### TASK DIRECTIONS
Pull out each line of the records holding the string "first".

[Entries taken from a collection]
Relaxed crystal structures

Tb2Se3 (Pnma), relaxed in r2SCAN:
{"group": "Pnma", "cell": {"a": 11.151, "b": 4.032, "c": 11.003}, "sites": [["Tb", "4c", 0.0126, 0.25, 0.1871], ["Tb", "4c", 0.1931, 0.25, 0.5023], ["Se", "4c", 0.1188, 0.25, 0.944], ["Se", "4c", 0.2738, 0.25, 0.1953], ["Se", "4c", 0.4547, 0.25, 0.8739]]}

Sm2Te3 (Pnma), relaxed in r2SCAN:
{"group": "Pnma", "cell": {"a": 12.192, "b": 4.372, "c": 11.994}, "sites": [["Sm", "4c", 0.0165, 0.25, 0.1876], ["Sm", "4c", 0.1955, 0.25, 0.4985], ["Te", "4c", 0.1184, 0.25, 0.9437], ["Te", "4c", 0.2756, 0.25, 0.1956], ["Te", "4c", 0.457, 0.25, 0.8758]]}

Pm2Se3 (Pnma), relaxed in r2SCAN:
{"group": "Pnma", "cell": {"a": 11.416, "b": 4.143, "c": 11.16}, "sites": [["Pm", "4c", 0.0115, 0.25, 0.1868], ["Pm", "4c", 0.1932, 0.25, 0.5029], ["Se", "4c", 0.1198, 0.25, 0.9441], ["Se", "4c", 0.2723, 0.25, 0.198], ["Se", "4c", 0.4547, 0.25, 0.8741]]}

Nd2S3 (Pnma), relaxed in r2SCAN:
{"group": "Pnma", "cell": {"a": 7.514, "b": 4.055, "c": 15.687}, "sites": [["Nd", "4c", 0.1444, 0.25, 0.2041], ["Nd", "4c", 0.2648, 0.25, 0.956], ["S", "4c", 0.0098, 0.25, 0.3911], ["S", "4c", 0.1466, 0.25, 0.7811], ["S", "4c", 0.374, 0.25, 0.5673]]}

Nd2S3 (Pnma), relaxed in r2SCAN:
{"group": "Pnma", "cell": {"a": 11.035, "b": 4.035, "c": 10.753}, "sites": [["Nd", "4c", 0.009, 0.25, 0.1864], ["Nd", "4c", 0.192, 0.25, 0.505], ["S", "4c", 0.1202, 0.25, 0.9448], ["S", "4c", 0.271, 0.25, 0.199], ["S", "4c", 0.454, 0.25, 0.8735]]}

Ho2Te3 (Fddd), relaxed in r2SCAN:
{"group": "Fddd", "origin": 2, "cell": {"a": 8.703, "b": 12.252, "c": 25.997}, "sites": [["Ho", "16g", 0.125, 0.125, 0.0419], ["Ho", "16g", 0.125, 0.125, 0.376], ["Te", "16e", 0.3744, 0.125, 0.125], ["Te", "32h", 0.1221, 0.3745, 0.2075]]}

Relaxed structures: InCrBr3

Biaxial strain was applied to InCrBr3 in the (001) plane. Positive strain is tensile. Indices refer to the conventional cell of the ordered crystal (P21/c). The atoms and the rest of the lattice relaxed, so that the only stress is the imposed one.

InCrBr3 (P21/c), spin-polarized, relaxed in rev-vdW-DF2 (VASP):
{"group": "P2_1/c", "cell": {"a": 4.123, "b": 14.791, "c": 9.286, "beta": 94.28}, "sites": [["Br", "4e", 0.2073, 0.1022, 0.5315], ["Br", "4e", 0.2596, 0.7046, 0.2735], ["Br", "4e", 0.2933, 0.5063, 0.6726], ["Cr", "4e", 0.236, 0.5509, 0.1598], ["In", "4e", 0.2405, 0.17, 0.9519]]}

InCrBr3 (P21/c), -0.5% biaxial strain in the (001) plane, spin-polarized, relaxed in rev-vdW-DF2 (VASP):
{"group": "P2_1/c", "cell": {"a": 4.103, "b": 14.719, "c": 9.338, "beta": 94.2}, "sites": [["Br", "4e", 0.2083, 0.1025, 0.531], ["Br", "4e", 0.2592, 0.7054, 0.2727], ["Br", "4e", 0.2935, 0.5067, 0.6732], ["Cr", "4e", 0.2358, 0.5511, 0.1594], ["In", "4e", 0.2413, 0.1702, 0.9533]]}

InCrBr3 (P21/c), -1% biaxial strain in the (001) plane, spin-polarized, relaxed in rev-vdW-DF2 (VASP):
{"group": "P2_1/c", "cell": {"a": 4.083, "b": 14.645, "c": 9.393, "beta": 94.1}, "sites": [["Br", "4e", 0.2093, 0.1028, 0.5306], ["Br", "4e", 0.2589, 0.7063, 0.2717], ["Br", "4e", 0.2937, 0.507, 0.6738], ["Cr", "4e", 0.2357, 0.5513, 0.159], ["In", "4e", 0.2418, 0.1704, 0.955]]}

InCrBr3 (P21/c), -1.5% biaxial strain in the (001) plane, spin-polarized, relaxed in rev-vdW-DF2 (VASP):
{"group": "P2_1/c", "cell": {"a": 4.062, "b": 14.571, "c": 9.454, "beta": 94.01}, "sites": [["Br", "4e", 0.2104, 0.1031, 0.5301], ["Br", "4e", 0.2586, 0.7072, 0.2706], ["Br", "4e", 0.2941, 0.5075, 0.6745], ["Cr", "4e", 0.2355, 0.5515, 0.1586], ["In", "4e", 0.2417, 0.1705, 0.957]]}

InCrBr3 (P21/c), -1.5% biaxial strain in the (001) plane, other dimensions held, spin-polarized, relaxed in rev-vdW-DF2 (VASP):
{"group": "P2_1/c", "cell": {"a": 4.062, "b": 14.571, "c": 9.278, "beta": 94.24}, "sites": [["Br", "4e", 0.2112, 0.1035, 0.5317], ["Br", "4e", 0.2607, 0.7072, 0.2743], ["Br", "4e", 0.288, 0.5063, 0.672], ["Cr", "4e", 0.2381, 0.5519, 0.1595], ["In", "4e", 0.2418, 0.1709, 0.9491]]}

Relaxed crystal structures

Cs3PtI (Pm-3m), relaxed in r2SCAN+rVV10:
{"group": "Pm-3m", "cell": {"a": 6.414}, "sites": [["I", "1a", 0, 0, 0], ["Pt", "1b", 0.5, 0.5, 0.5], ["Cs", "3c", 0, 0.5, 0.5]]}

Cs3TeI (Pm-3m), relaxed in r2SCAN+rVV10:
{"group": "Pm-3m", "cell": {"a": 7.19}, "sites": [["I", "1a", 0, 0, 0], ["Te", "1b", 0.5, 0.5, 0.5], ["Cs", "3c", 0, 0.5, 0.5]]}

CsBaAu3 (Pm-3m), relaxed in r2SCAN+rVV10:
{"group": "Pm-3m", "cell": {"a": 6.076}, "sites": [["Cs", "1a", 0, 0, 0], ["Ba", "1b", 0.5, 0.5, 0.5], ["Au", "3c", 0, 0.5, 0.5]]}

CsSiCl3 (Pm-3m), relaxed in r2SCAN+rVV10:
{"group": "Pm-3m", "cell": {"a": 5.128}, "sites": [["Cs", "1a", 0, 0, 0], ["Si", "1b", 0.5, 0.5, 0.5], ["Cl", "3c", 0, 0.5, 0.5]]}

CsCdCl3 (Pm-3m), relaxed in r2SCAN+rVV10:
{"group": "Pm-3m", "cell": {"a": 5.218}, "sites": [["Cs", "1a", 0, 0, 0], ["Cd", "1b", 0.5, 0.5, 0.5], ["Cl", "3c", 0, 0.5, 0.5]]}

Relaxed surfaces of AcAsS (P21/m)

Miller indices refer to the conventional cell with roughly a = 6.0 Å, b = 5.9 Å, c = 9.1 Å, beta = 91.0°. A slab's termination, or an adsorbate's site, needn't be the most stable one. Unless it was free, the lattice is the bulk crystal's, which may come from another functional.

A (001) slab (8 Ac, 8 As and 8 S atoms), relaxed in r2SCAN:
24
Lattice="5.9116 0 0 0 5.931 0 0 0 31.7533" pbc="T T F"
S 1.478 0.047 7.863
S 4.434 3.01 7.917
Ac 4.434 0.054 8.569
Ac 1.478 3.018 8.768
As 3.177 4.716 11.274
As 5.691 4.716 11.274
As 0.217 1.222 11.359
As 2.738 1.222 11.359
Ac 4.434 2.888 13.921
Ac 1.478 5.844 14.05
S 1.478 2.896 14.728
S 4.434 5.861 14.684
S 4.434 2.897 17.025
S 1.478 5.863 17.069
Ac 4.434 5.88 17.703
Ac 1.478 2.905 17.832
As 3.173 4.571 20.395
As 5.694 4.571 20.395
As 0.221 1.077 20.479
As 2.735 1.077 20.479
Ac 4.434 2.775 22.985
Ac 1.478 5.739 23.184
S 1.478 2.783 23.837
S 4.434 5.746 23.89

A (201) slab (16 Ac, 16 As and 16 S atoms), relaxed in r2SCAN with the first 24 atoms held:
48
Lattice="5.9116 0 0 0 19.2773 0 0 0 25.5022" pbc="T T F"
Ac 1.478 6.067 10.741
Ac 4.434 15.831 10.708
S 4.434 5.471 10.963
S 1.478 15.068 10.976
As 0.222 9.044 11.116
As 2.734 9.044 11.116
As 3.178 18.917 11.578
As 5.689 18.917 11.578
S 1.478 3.213 11.732
S 4.434 12.894 11.719
Ac 4.434 2.617 11.953
Ac 1.478 12.131 11.987
Ac 4.434 7.147 13.515
Ac 1.478 16.66 13.549
S 1.478 6.384 13.783
S 4.434 16.064 13.77
As 0.222 0.36 13.924
As 2.734 0.36 13.924
As 3.178 10.234 14.386
As 5.689 10.234 14.386
S 4.434 4.21 14.526
S 1.478 13.807 14.539
Ac 1.478 3.447 14.795
Ac 4.434 13.211 14.761
S 1.478 4.548 8.053
Ac 4.434 5.177 8.126
S 4.434 14.244 8.074
Ac 1.478 14.834 8.13
As 3.186 8.334 8.793
As 5.681 8.334 8.793
As 0.322 17.948 8.79
As 2.634 17.948 8.79
S 4.434 2.402 8.936
S 1.478 12.047 8.941
Ac 4.434 11.336 9.138
Ac 1.478 1.65 9.169
Ac 4.434 17.627 16.333
Ac 1.478 7.941 16.365
S 4.434 7.23 16.562
S 1.478 16.875 16.566
As 3.277 1.329 16.712
As 5.59 1.329 16.712
As 0.23 10.943 16.709
As 2.725 10.943 16.709
Ac 4.434 4.443 17.372
S 1.478 5.033 17.428
Ac 1.478 14.101 17.376
S 4.434 14.73 17.449

A (20-1) slab (16 Ac, 16 As and 16 S atoms), relaxed in r2SCAN with the first 24 atoms held:
48
Lattice="5.9116 0 0 0 19.1068 0 0 0 25.4376" pbc="T T F"
Ac 1.478 12.019 10.733
Ac 4.434 2.586 10.779
S 1.478 3.198 10.95
S 4.434 12.794 10.964
As 0.222 18.709 11.046
As 2.734 18.709 11.046
As 3.178 9.074 11.559
As 5.689 9.074 11.559
S 1.478 14.989 11.641
S 4.434 5.477 11.655
Ac 1.478 6.09 11.826
Ac 4.434 15.764 11.872
Ac 1.478 1.587 13.565
Ac 4.434 11.262 13.612
S 4.434 2.362 13.797
S 1.478 11.874 13.783
As 0.222 8.278 13.879
As 2.734 8.278 13.879
As 3.178 17.75 14.391
As 5.689 17.75 14.391
S 1.478 4.558 14.474
S 4.434 14.153 14.487
Ac 4.434 5.333 14.705
Ac 1.478 14.765 14.659
S 4.434 4.075 8.016
S 1.478 13.563 8.022
Ac 1.478 3.388 8.107
Ac 4.434 12.907 8.136
As 3.177 0.383 8.751
As 5.691 0.383 8.751
S 1.478 6.194 8.839
As 0.299 9.806 8.792
As 2.657 9.806 8.792
S 4.434 15.728 8.826
Ac 1.478 16.465 9
Ac 4.434 6.956 9.052
Ac 4.434 0.886 16.438
Ac 1.478 10.395 16.385
S 1.478 1.623 16.611
As 3.255 7.545 16.645
As 5.613 7.545 16.645
S 4.434 11.158 16.599
As 0.221 16.968 16.687
As 2.735 16.968 16.687
Ac 1.478 4.445 17.301
Ac 4.434 13.963 17.33
S 4.434 3.789 17.415
S 1.478 13.277 17.421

### ANSWER SECTION
A (201) slab (16 Ac, 16 As and 16 S atoms), relaxed in r2SCAN with the first 24 atoms held:
A (20-1) slab (16 Ac, 16 As and 16 S atoms), relaxed in r2SCAN with the first 24 atoms held:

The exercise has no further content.